Future State: Gotham #3 Review

After a promising second issue, Future State: Gotham returns for its third foray into the dark future of, well, Gotham. Previously, Peacekeeper Red and the Next Batman had been caught in the middle of a mass breakout at Blackgate Penitentiary. Will this unlikely duo survive the night, or do the inmates of Blackgate have more sinister plans?


More like Arkham Knightfall in quality

Joshua Williamson and Dennis Culver drop us right where we left off, with Jace and Jason fighting for their lives against the inmates of Blackgate while Dick and Tim investigate the suspiciously bat-shaped crater in the middle of downtown Gotham. It’s an interesting set of parallel stories, or at least, it would be, given that Dick and Tim are given about 3 pages worth of focus and do basically nothing in that span. It’s a major letdown, considering the larger role they seemed to have been set up to take last issue. In fact, most of issue 3 is kind of underwhelming. A lot of page time is devoted to cameos from the Bat-rogues, such as Two Face, Copperhead, Killer Croc, etc. Even Punchline has a way too long cameo that I reeeeeeally hope leads somewhere soon, because it takes up a LOT of page time for what seems like no reason at all. On top of this, we get introduced to Warmonger, a new villain that seems to be at odds to the Peacekeepers (in case you couldn’t tell by the name) but ALSO somehow knows things about Astrid Arkham (like the way she ran her Arkham Knights, for example) that he couldn’t know unless he was one of them, so be on the lookout for that twist, I guess.

Hey man, at least he looks cool.

To be fully honest, I’m not sure what they’re going for with his design here. His appearance in issues 1 and 2 evoked a kind of urban guerilla fighter with a whole ball cap and poncho thing going on, but now he’s full on Norse warrior. He looks like he could have walked straight out of a God of War game or Assassin’s Creed: Valhalla. It’s not a bad design, just one that I feel could have been more congruent with the world around it. It seems like Williamson is setting him up to be a kind of crazy cult leader type; he regularly refers to the Blackgate inmates as “my heathens”. It’s not necessarily a BAD setup for a villain, but it is definitely one that needs to put some extra work in to stand out from the crowd.

Candygram for (War)monger

So what DID I like about this issue? The art. Giannis Milogiannis is insanely talented. I’m extremely happy to see that the first issue’s art troubles seem to be gone, and Milogiannis’ style has come into its own in this book. There are some very neat shots here that feel dynamic and interesting and add to the midnight mystery of Gotham.

These glider designs RULE.

Jace and Jason also feel great in this book. Williamson and Culver maintain a believable and entertaining level of banter between them, and I really hope we get to see these two working more together in the future.

I also LOVE how Milogiannis draws Jace’s Batsuit.
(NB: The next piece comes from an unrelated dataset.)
Relaxed structures: Y2ScInN4

Hydrostatic pressure was applied to Y2ScInN4. The atoms and the lattice relaxed at each pressure.

Y2ScInN4 (Pmmm), at 2.5 GPa, relaxed in r2SCAN (VASP):
{"group": "Pmmm", "cell": {"a": 3.361, "b": 4.718, "c": 6.699}, "sites": [["In", "1c", 0, 0, 0.5], ["N", "1e", 0, 0.5, 0], ["N", "1g", 0, 0.5, 0.5], ["N", "2s", 0.5, 0, 0.2364], ["Sc", "1a", 0, 0, 0], ["Y", "2t", 0.5, 0.5, 0.2494]]}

It’s imposing and stylish all at the same time, and I’m a massive fan of the full face guard. Jace is almost always drawn in some kind of dynamic pose throughout the issue as well, which adds to his vibe of being a younger, more energetic Batman. Great stuff.

End of the (Punch)line

The backup story for this issue is Punchline, a story already published in Batman: Black and White. I’m a little confused as to why these are getting republished alongside this series. I understand that both are Bat-series, and both are black and white, but does this book need a backup story so badly that we need reprinted material? Just my two cents.

Recommended if…

  • You’re excited to follow Jason post-Future State.
  • Jace and Jason interacting appeals to you.
  • You’re invested in the State of Gotham in the near Future.


This book has had some ups and downs for sure. Last issue was such a creative breakaway, and I was hoping the momentum would carry over into this issue, but it looks like we’re going to be stuck in setup hell for a while. I wish I could say I wasn’t disappointed.

Score: 5/10

Disclaimer: DC Comics provided Batman News with an advance copy of this comic for the purpose of this review.